We are not getting to see each other face-to-face. Some of us have been able to share in services via Zoom or other media platforms, and while that’s provided some wonderful opportunities, it’s not quite the same.

But maybe this week is allowing us to experience more truly what that first Holy Week was. There weren’t large crowds at the events. People were worried, uncertain of what the future was going to hold.

Some of you may have seen this post by Rev. Allison Lanza on Facebook. But if you haven’t, I think it’s an important read…something to ponder as we go through this Holy Week.

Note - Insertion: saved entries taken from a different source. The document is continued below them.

{"formula": "C15 LaRu2", "sg": "Fd-3m", "xc": "r2SCAN meta-GGA", "remark": "the magnetic order is undecided", "magnetization M [μ_B/atom]": 0.1}
{"formula": "InLa6N3", "sg": "Amm2, No. 38", "xc": "DFT (PBE)", "average volume per atom [Å^3/atom]": 25}
{"formula": "KAs4O6I", "sg": "P6/mmm, No. 191", "measured": "volume 18.45 Å³/atom (diffraction)", "xc": "optB86b-vdW", "average volume per atom [Å^3/atom]": 18}
{"formula": "BaPtAs", "sg": "P-6m2", "case": "(11-20) surface", "xc": "r2SCAN meta-GGA", "surface formation energy [J/m^2]": 0.8}
{"formula": "Al2NiCo", "sg": "Fm-3m, No. 225", "xc": "r2SCAN meta-GGA", "volumetric mass density [g/cm^3]": 6.09, "energy relative to the most stable decomposition products [meV/atom]": -8, "cohesive energy E_c [eV per atom]": 4.75, "electronic density of states at the Fermi level N(E_F) [per eV per atom]": 0.21}
{"formula": "Pd deposited on −2%-strained Pd(100) at 450 K and 0.1 ML/s", "xc": "VASP (PBE)", "adatom diffusion barrier on a flat terrace [eV]": 0.698, "log₁₀(N_isl/cm⁻²)": 12.28, "relative exposed seed area (1 ML deposited) [%]": 29.4, "share of atoms swapped into the seed layer [%]": 0.0}
{"formula": "MoS2: monolayer MoS2 with 3 O and 1 Si added, structure b901be", "xc": "r2SCAN meta-GGA", "total energy change from the initial state [eV]": -0.77}
{"formula": "Pt3Pd/Ir(111) surface (T = 50 °C)", "xc": "VASP (RPBE)", "d-band center [eV]": -2.36, "E_exch with layer 2 (minimum) [eV]": 0.44, "M–CO stretching frequency of atop CO [cm-1]": 488, "desorption temperature [K]": 326, "θ_CO [ML]": 0.29}
{"formula": "MoSe2 containing 10^18.5 Nb atoms/cm³, grown at 1100 °C and anion richness 0.7 (0 = anion-poor, 1 = anion-rich)", "xc": "VASP (PBEsol with hybrid band edges)", "log10 of the hole concentration in cm⁻³": 17.67, "dopant supersaturation [eV]": -1.19}
{"formula": "GaMg2SbO6", "sg": "R3, No. 146", "case": "(11-20) slab, against: GaAs", "xc": "r²SCAN+rVV10", "IE (semilocal DFT) [eV]": 8.32, "semilocal electron affinity χ = E_vac − E_C [eV]": 4.84}
{"formula": "CsSiHSe", "sg": "C2/m, No. 12", "xc": "r²SCAN+rVV10", "E_f [eV per atom]": -0.7}
{"formula": "Na2SiTeO6", "sg": "P-1", "xc": "DFT (PBE)", "computed energy gap [eV]": 2.4}
{"formula": "lithium metagermanate", "sg": "Cmc21, No. 36", "measured": "optical gap 6.0 eV", "xc": "HSE06 hybrid DFT", "computed energy gap [eV]": 5.7}
{"formula": "Pd supported on Rh-covered Ag(111) under an external strain of −1.5%", "xc": "Our DFT code (PBE)", "d-band center [eV]": -1.95, "E_exch with layer 2 (minimum) [eV]": -0.12, "height of OH above the scaling line [eV]": -0.12, "η_ORR [V]": 1.23}
{"formula": "IrBa2I2", "sg": "R-3m, No. 166", "xc": "rev-vdW-DF2", "remark": "the magnetic order is undecided", "maximum atomic magnetic moment μ_max [μ_B]": 0.99, "μ_0M [T]": 0.06, "absolute value of the spin polarization at E_F [%]": 100, "energetic preference for ferromagnetism over the lowest-lying alternative ordering [meV per magnetic atom]": 0.0}
{"formula": "Er2TeS2", "sg": "Immm", "xc": "r²SCAN+rVV10", "average volume per atom [Å^3/atom]": 29}
{"formula": "0.66 µm of Al3InP4, doped to 1e15 cm⁻³", "xc": "diode avalanche simulation with ionisation coefficients from HSE06-matched PBE bands and PBE phonons", "V_(BR) [V]": 46.9}
{"formula": "Ga3PtCo", "sg": "P3m1, No. 156", "xc": "the learned potential PET-OMATPES, at its own relaxed structure and not DFT's", "MLIP-relaxed volume [Å^3/atom]": 14.83, "E_f (MLIP energies, MLIP-relaxed geometries) [eV per atom]": -0.420, "MLIP energy above competing phases (MLIP-relaxed structures) [meV/atom]": 43}
{"formula": "AlN: AlN with 1 C and 2 O added, and 2 N removed, structure 9aacb7", "xc": "Our DFT code (PBEsol)", "total energy change from the initial state [eV]": -0.40}
{"formula": "ZnO, doped with 10^15 cm⁻³ Ag, grown at 800 °C with anion share 1", "xc": "Our DFT code (r²SCAN)", "position of the Fermi level at 300 K [eV]": 0.397, "acceptor binding energy [eV]": 0.533, "log₁₀ of the solute saturation concentration in cm⁻³": 18.21, "dopant supersaturation [eV]": -0.749}
{"formula": "ZrMgSi", "sg": "P4/nmm, No. 129", "xc": "r²SCAN+rVV10", "E_f [eV per atom]": -0.5}
{"formula": "sodium hexafluorobismuthate", "sg": "R-3, No. 148", "xc": "r²SCAN+rVV10", "E_f [eV per atom]": -2.4}
{"formula": "LaZrPt", "sg": "P4/nmm", "xc": "r2SCAN meta-GGA", "volumetric mass density [g/cm^3]": 9.08, "energy relative to the most stable decomposition products [meV/atom]": -39, "cohesive energy E_c [eV per atom]": 6.01, "electronic density of states at the Fermi level N(E_F) [per eV per atom]": 0.78}
{"formula": "NbC/(AlN)_9/GaN at ε = −0.5% with In in layer 4 of the channel", "xc": "Our DFT code (LDA)", "remark": "planes in order from the GaN", "sheet electron density [10¹²/cm²]": 12.1, "smallest buckling of any nitride plane [Å]": 0.56, "depth of the 2DEG [Å]": 7.65, "subband splitting ΔE [eV]": 1.05}
{"formula": "sodium trisilicate", "sg": "C2/c, No. 15", "xc": "r2SCAN meta-GGA", "E_f [eV per atom]": -2.7}
{"formula": "LuO(OH)", "sg": "Pmn21", "xc": "r2SCAN meta-GGA", "average volume per atom [Å^3/atom]": 11}
{"formula": "GaAlAsP", "sg": "P3m1", "xc": "HSE06 hybrid DFT", "computed energy gap [eV]": 1.9}
{"formula": "Rh2LaB2", "sg": "Fddd, No. 70", "case": "(111) slab", "xc": "PET-MAD, on a structure that it relaxed and DFT didn't", "C adsorption energy from a machine-learned potential (structure relaxed with the same potential) [eV]": 1.83}
{"formula": "GaN, doped with 10^15.6 cm⁻³ Mg, grown at 750 °C with anion share 0", "xc": "Our DFT code (r²SCAN)", "position of the Fermi level at 300 K [eV]": 0.269}
{"formula": "BeThAsN", "sg": "P4/nmm, No. 129", "xc": "HSE06+D3", "computed energy gap [eV]": 1.1}
{"formula": "RuTaH", "sg": "Pmma, No. 51", "case": "(001) slab", "xc": "r²SCAN+rVV10", "electron work function [eV]": 4.2}
{"formula": "Al2Li6GeO8", "sg": "P-1, No. 2", "xc": "r2SCAN meta-GGA", "average volume per atom [Å^3/atom]": 10}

The very first Easter was not in a crowded worship space with singing and praising. On the very first Easter the disciples were locked in their house. It was dangerous for them to come out. They were afraid. They wanted to believe the good news they heard from the women, that Jesus had risen. But it seemed too good to be true. They were living in a time of such despair and such fear. If they left their homes their lives and the lives of their loved ones might be at risk. Could a miracle really have happened? Could life really had won out over death? Could this time of terror and fear really be coming to an end?

Alone in their homes they dared to believe that hope was possible, that the long night was over and morning had broken, that God’s love was the most powerful of all, even though it didn’t seem quite real yet. Eventually, they were able to leave their homes, when the fear and danger had subsided, they went around celebrating and spreading the good news that Jesus was risen and love was the most powerful force on the earth.

This year, we might get to experience a taste of what that first Easter was like, still in our homes daring to believe that hope is on the horizon. Then, after a while, when it is safe for all people, when it is the most loving choice, we will come out, gathering together, singing and shouting the good news that God brings life even out of death, that love always has the final say.

This year we might get the closest taste we have had yet to what that first Easter was like.